Your instructions = Compute how many lines in the entries below include the string "antisite". Only the number is wanted.

Data extract =
formula & symmetry & system & observed & method & remark & result \\
\hline
MgScHfFe & P4mm & (110) surface plane, 6.5 Å thick layer & - & HSE12+SOC & doubtful: it includes the strain energy of another functional's geometry & surface energy γ 1.59 J/m² \\
NiAs-type SnCu & - & - & - & AM05 & - & electronic DOS in a window of about ±0.4 eV centered on the Fermi energy 0.341 states/eV per atom \\
Hg$_2$ZnSeTe$_2$ & Cm & (010) surface plane, 6.6 Å thick layer & - & DFT-r2SCAN & - & average nearest-neighbor distance 2.575 Å; film thickness t from the outermost nuclear positions 5.013 Å; shortest interatomic distance 2.380 Å \\
Pt$_3$In$_8$Ga & Pm-3m & (111) surface plane, 3.7 Å thick layer & - & DFT-PBEsol & - & surface energy γ 0.77 J/m² \\
NbRh$_2$Al & P4/mmm & neutral rhodium antisite on the aluminum site, periodic cell with 32 atoms & - & DFT-HSE06 & - & electronic DOS in a window of about ±0.4 eV centered on the Fermi energy 0.503 states/eV per atom \\
Mg$_3$SSe$_2$ & Cc & (010) surface plane, 18.6 Å thick layer & - & DFT-HSE06 & - & average nearest-neighbor distance 2.467 Å; film thickness t from the outermost nuclear positions 16.85 Å; shortest interatomic distance 2.359 Å \\
TeSe$_2$ & R-3m & sheet, 2-layer-thick film & - & HSE06+D3 & - & EA 5.11 eV \\
Ga$_4$P$_3$As & Pm & neutral native arsenic interstitial, periodic cell with 32 atoms & - & r2SCAN+rVV10 & - & total spin magnetic moment of the cell 1 μB; highest spin moment of any atom 0.283 μB \\
Nb$_3$V$_4$Sn$_2$ & P-3m1 & (11-20) surface plane, 4.5 Å thick layer & - & DFT-r2SCAN & - & average nearest-neighbor distance 2.500 Å; film thickness t from the outermost nuclear positions 2.962 Å; shortest interatomic distance 2.400 Å \\
Ta$_2$MoMn & P4/mmm & (110) surface plane, 8.8 Å thick layer & - & DFT-r2SCAN & - & WF 4.63 eV \\
InP & - & (110) film, about 10 Å thick & - & DFT-HSE06 & - & EA 3.95 eV \\
CaCuO$_2$ & P4/mmm & - & - & optPBE-vdW & - & electronic DOS in a window of about ±0.4 eV centered on the Fermi energy 0.181 states/eV per atom \\
TiTe4 & P4/mcc & - & - & PET-OMat-S (machine-learned potential) & - & Voigt–Reuss–Hill shear modulus 20.57 GPa; Young's modulus E in the Hill approximation 50.20 GPa; C$_{11}$ 75.82 GPa; C$_{12}$ 8.47 GPa; C$_{13}$ 13.31 GPa; C$_{33}$ 50.49 GPa \\
In$_3$Ga$_2$Al$_3$P$_8$ & Cm & ruthenium on the gallium site (site 1 of 2), on 1 of 4 sublattice sites & - & DFT-PBEsol & doubtful & total spin magnetic moment of the cell 0.106 μB; highest spin moment of any atom 0.037 μB \\
NiCuZnAl & P4mm & - & - & DFT (LDA) & doubtful: it includes the strain energy of another functional's geometry & ΔH$_f$ -0.34 eV atom⁻¹ \\
ZnV$_2$O$_6$ & Amm2 & - & - & DFT-PBEsol & - & lowest zone-centre optic mode frequency (negative when imaginary) 47.44 cm-1; mean high-frequency relative permittivity 4.126; long-wavelength index of refraction (isotropic average) 2.031 \\
Ti$_3$Ir & Fm-3m & - & Ti3Ir (Pm-3n): volume 15.64 Å³/atom (diffraction) & PET-OMAD-S (machine-learned potential) & - & V/N 15.0 Å³ per atom \\
Ba2Ca7Se3Te6 & Cm & - & - & MS1 & doubtful & electron effective mass m* 0.39 m_0 \\
Ge2C & I41/amd & (110) surface, 11.0 Å film & - & rMS-RPBEl & doubtful: it includes the strain energy of another functional's geometry & surface energy γ 1.12 J/m² \\
MgAg$_3$Ga$_3$ & R-3 & neutral vacancy on the silver sublattice, relative to the pure elements, supercell of 28 atoms & - & DFT (LDA) & doubtful: it includes the strain energy of another functional's geometry & formation enthalpy 0.71 eV \\
Ge$_3$Bi$_2$S$_6$ & R3m & neutral vacancy on the sulfur sublattice (site 1 of 6), relative to the pure elements, supercell of 33 atoms & - & OFR2 & doubtful: it includes the strain energy of another functional's geometry & formation enthalpy 1.82 eV \\
CaAu$_5$GaGe & Imm2 & - & - & DFT-HSE06 & doubtful: it includes the strain energy of another functional's geometry & ΔH$_f$ -0.30 eV atom⁻¹ \\
InGaTe2 & - & neutral Ga vacancy in a sheet, 36-atom cell & - & DFT-HSE06 & doubtful & WF 5.68 eV \\
YAu8Al2 & C2/m & (110) surface, 4.0 Å film & - & DFT-HSE06 & - & calculated VBM–CBM gap 0.00 eV \\
wurtzite-stannite copper zinc germanium sulfide & Pmn2$_1$ & Ir atom occupying a Zn lattice site ($\mathrm{Ir_{Zn}}$), 1 of 4 replaced & - & r2SCAN+D3(BJ)-ATM & - & energy of substitution 3.15 eV \\
B2 YbCd & - & - & - & r2SCAN-L & - & electronic DOS in a window of about ±0.4 eV centered on the Fermi energy 0.583 states/eV per atom \\
HfS2 & - & Te substituting for S in a sheet, 1 in 24 & - & DFT-r2SCAN & - & EA 5.04 eV \\
MnAg$_3$S$_4$ & I-42m & (100) surface plane, 5.6 Å thick layer & - & DFT-PBEsol & - & total magnetic moment per atom 0.25 Bohr magnetons per atom \\
Fe7Ni3 & - & (100) film, about 13 Å thick ({110} on the underlying cubic axes), with Ru for the outermost Fe & - & DFT-r2SCAN & - & electronic DOS in a window of about ±0.2 eV centered on the Fermi energy 0.772 states/eV per atom; spin polarization ratio near the Fermi energy -64.65 %; highest spin moment of any atom 2.982 μB \\
Rb5NaO2Te & P4/mmm & As substituting for Te, 1 in 4 & - & AM05 & doubtful: it includes the strain energy of another functional's geometry & energy of substitution 2.81 eV \\
Cd7HgS7Se & Cm & Ga substituting for Cd (site 4 of 5), 1 in 14 & - & DFT (LDA) & doubtful: it includes the strain energy of another functional's geometry & energy of substitution 0.70 eV \\
CaAg$_2$Zn$_9$ & C2/m & - & - & DFT-PBEsol & - & electronic DOS in a window of about ±0.4 eV centered on the Fermi energy 0.218 states/eV per atom \\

Calculated properties

Within PBE+D3(BJ), a sheet of WAsBr [Pm] (2L) is found to have a density of electronic states g(E) within roughly 0.2 eV on either side of the Fermi level of 0.442 states/eV per atom.
A (11-20) slab of InTaS2 [P-6m2] (8.2 Å thick) was studied in PBEsol, where its density of electronic states g(E) within roughly 0.2 eV on either side of the Fermi level equals 0.559 states/eV per atom.
Within PBEsol, a (001) slab of iron monoboride (FeB) [Pnma] (4.0 Å thick) is found to have an E_vac − EF of 4.9 eV. In the lab, FeB (Pnma) shows a work function of 3.6 eV.
A (11-20) slab of NbSiC2 [R3m] (8.0 Å thick) was studied in optB88-vdW, where its density of electronic states g(E) within roughly 0.2 eV on either side of the Fermi level equals 0.295 states/eV per atom.
Al2NP [R3m] was studied in rVV10, where its computed gap between the highest occupied and lowest unoccupied levels equals 0.000 eV.
Within PBEsol, Ti substituting for Al in MgInAlO4 [R3m] (1 in 4) is found to have a unit-cell edge length a of 3.311 Å, a unit cell dimension c of 25.42 Å, a mean distance between the dopant and its 5 nearest neighbours of 1.942 Å and a volumetric strain based on volume per atom of 2.624 %.
SnZnCu2STeSe2 [P1] was studied in PBEsol, where its V/N equals 23 Å³ per atom.
Within PBEsol, the (010) surface of Ti2CrN3 [Immm] (8.4 Å film) is found to have a net magnetic moment μ of 0.4 μB/atom.
A neutral N vacancy (site 4 of 8) in SiGe5N8 [Pm] (28-atom cell, from the pure elements) was studied in PBE+D3(BJ) (remark: doubtful: it includes the strain energy of another functional's geometry), where its E_form equals 2.6 eV.
A neutral O vacancy (next to 2 Ti) in Pb2TiSnO6 [Amm2] (30-atom cell) was studied in HSE03, where its computed maximum bandgap in the neighbourhood of the Fermi energy equals 1.632 eV and its computed gap between the highest occupied and lowest unoccupied levels equals 0.988 eV.
Within SCAN, a sheet of arsenic triselenide (As2Se3) [C2/m] (3L) is found to have an E_vac − E_VBM of 5.3 eV.
Within HSE06@PBE, a sheet of monoclinic indium monoselenide [C2/m] (3L) is found to have a computed minimum vertical band gap of 2.011 eV. Experimentally, bulk InSe (layered) has a smallest direct gap of 1.42 eV (optical).
Within r²SCAN+D3(BJ), phosphorus on the selenium site (site 1 of 3) in Pt2SnSe6 [P-3m1] (site fraction 1/24) is found to have a unit-cell edge length a of 3.756 Å, a unit cell dimension c of 16.52 Å, a mean distance between the dopant and its 3 nearest neighbours of 2.393 Å and a volumetric strain based on volume per atom of -1.457 %.
A (110) slab of rock-salt cesium chloride (12.2 Å thick) was studied in PBE (remark: doubtful: it includes the strain energy of another functional's geometry), where its specific surface energy equals 0.2 J/m2.
Hf substituting for Y in YScCo4B4 [P4/mmm] (1 in 4) was studied in PBE, where its substitutional energy equals 0.2 eV.
Within optB88-vdW, a sheet of WMoS4 [Cm] (1 layer) is found to have an E_vac − E_CBM of 4.4 eV.
SnHgNb3Ta3 [R3] was studied in RPBE (remark: doubtful: it includes the strain energy of another functional's geometry), where its enthalpy of formation equals 0.1 eV/atom.
A neutral Al vacancy (site 1 of 3) in InAl5 [C2/m] (36-atom cell, In-rich) was studied in PET-MAD-S 1.6 (machine-learned potential), where its E_form equals 0.5 eV.
A sheet of SnSSe [Cm] (layer number N = 1) was studied in optB88-vdW (remark: doubtful), where its E_vac − E_VBM equals 6.3 eV.
A sheet of Ge4Te3Se was studied in vdW-DF-cx, where its E_vac − E_VBM equals 4.4 eV.
A neutral tin-on-platinum antisite in PtSn2S6 [P-3m1] (supercell of 36 atoms) was studied in PBE0@PBE, where its computed maximum bandgap in the neighbourhood of the Fermi energy equals 2.014 eV and its computed gap between the highest occupied and lowest unoccupied levels equals 2.014 eV.
Gallium on the germanium site in GST124 (GeSb2Te4) [R-3m] (site fraction 1/4) was studied in r²SCAN, where its density of electronic states g(E) within roughly 0.4 eV on either side of the Fermi level equals 0.452 states/eV per atom.
Within PBEsol, a (10-10) slab of Sn2ZnNi [P-3m1] (7.2 Å thick) is found to have a density of electronic states g(E) within roughly 0.2 eV on either side of the Fermi level of 0.649 states/eV per atom.
Within vdW-DF-cx, YOH [P4/nmm] is found to have a computed band gap of 2.0 eV. When YOH (fcc) is measured, the optical gap is 3.6 eV (film, direct allowed transitions, approximate value).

Solution for this task = 2